N.B. Expats in Alberta Root for Pipeline

2/11/2013

Among the countless New Brunswick expatriates working in the Fort McMurray oil patch is a member of the Alberta government rooting for western crude to flow east.

“When I tell people I’m from New Brunswick it has a lot of resonance out here because everybody is from the east,” said Fort McMurray-Conklin MLA Donald Scott.

“It’s a place where a lot of roads lead to and hopefully soon a lot of pipeline too.”

Scott greeted Premier David Alward when he arrived in Fort McMurray last week. The premier was on a tour of the massive oilsands developments of Wild Rose Country to advance a plan to send Alberta oil east.

Scott said his roots still remain in New Brunswick.

“I grew up in Fredericton,” he said. “My father is from Saint John and my mother is from just outside where the premier is from, out near Nackawic.

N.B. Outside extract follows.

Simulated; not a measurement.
{"formula": "Mg2CuIn", "space_group": "I4/mmm", "property": "plasma frequency and Fermi velocity", "method": {"name": "r²SCAN", "program": "The DFT code and BoltzTraP2 26.3.1", "known_error": "In our tests on 28 metals, its plasma frequencies missed the measured ones by 13% in the median and were mostly too high, most of all in the magnets Fe and FeSn, at 1.7 and 2.6 times the measured."}, "notes": ["BoltzTraP2 interpolated the bands from 625 irreducible k-points. The sums over the Fermi surface are at 300 K, without spin–orbit coupling. The plasma frequency is Drude's, unscreened. All electrons are taken to have one mean free path λ, which isn't calculated. Correlations that make electrons heavier are left out."], "structure": {"cell": {"a": 4.29, "c": 8.126}, "sites": [["Mg", "4d", 0, 0.5, 0.25], ["Cu", "2a", 0, 0, 0], ["In", "2b", 0, 0, 0.5]], "relaxed_in": "r²SCAN", "starting_structure": "a calculated one from the Alexandria database"}, "values": {"plasma_frequency_eV": 7.66, "rms_fermi_velocity_1e5_m_per_s": 11.7, "resistivity_times_mean_free_path_1e-16_ohm_m2": 10.4, "lowest_plasma_frequency_eV": 7.18, "highest_plasma_frequency_eV": 7.89, "resistivity_times_mean_free_path_along_best_axis_1e-16_ohm_m2": 9.98, "resistivity_times_mean_free_path_along_worst_axis_1e-16_ohm_m2": 11.4}, "ground_state": {"method": "r²SCAN", "program": "dft", "energy_above_hull_meV_per_atom": 97, "magnetic_order": "none"}, "notes_on_the_results": {"notes": ["The plasma frequency is 7.89 eV in the ab plane and 7.18 along c, with a root mean square of 7.66. On their own k-mesh, these sums have 0.30 states per eV and atom at the Fermi level.", "The resistivity times λ is 9.98 × 10⁻¹⁶ Ω m² in the ab plane and 11.4 along c, with a harmonic mean of 10.4."]}, "run_times": {"this_property": ["r²SCAN single point with band energies, 5 runs (4 atoms, 600 k-points): from 8 s (bands at 100 k-points) to 19 s (bands at 625 k-points) on 4 vCPUs (Intel Xeon), summing to 68 s.", "BoltzTraP2, band interpolation and Boltzmann transport, 3 runs (4 atoms, 5 bands): from 11 s (100 irreducible k-points) to 16 s (625 irreducible k-points) on 4 vCPUs (Intel Xeon), summing to 39 s.", "Together these used 7.1 vCPU-minutes."]}}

“I had an uncle who worked at the Nackawic pulp and paper mill, my grandparents had a farm near there. My best memories as a kid were out farming in New Brunswick on my grandparent’s farm and my uncle and aunt still have a farm there.”

He added: “My parents still live in Fredericton and I will be telling them that I met the Premier of New Brunswick and they’re going to be in heaven, they’re going to be ecstatic.”

Scott went to law school at University of New Brunswick.

He then worked for the New Brunswick Court of Appeal and went on to aid former New Brunswick Chief Justice William Hoyt in England on what is known as the Bloody Sunday Inquiry.

Established in 1998 by British Prime Minister Tony Blair, that inquiry was set up to determine a complete version of events that led to the shooting death of 13 unarmed civil-rights protesters by British soldiers in Northern Ireland – a day in January 1972 now infamously known as “Bloody Sunday.”

The inquiry took the form of a tribunal, calling in judges from New Brunswick and Australia.

“A lot of people have heard of that back east because of the connection,” Scott said.

Scott’s law career then eventually took him to Fort McMurray where he founded his own law firm in 2006, practicing in the areas of family, real estate and business law.

Elected in April 2012, Scott is also the associate minister of accountability, transparency and transformation within Alberta Premier Alison Redford’s government.

“I know the refinery back east, I know it well,” Scott said. “We need market access and New Brunswick has a world-class port, so this is an obvious and very sensible relationship.”

While in Alberta, Alward also met with Fort McMurray councillor Phil Meagher who moved west in 1983 after graduating from the University of New Brunswick with a degree in education.

Originally from Nackawic, Meagher is a chief deputy superintendent with the Fort McMurray school system. He also has his own unique ties to New Brunswick.

“I went to school with him,” Alward said, recalling Meagher as an accomplished runner. “It really just speaks to how connected New Brunswick and Alberta really are to each other.”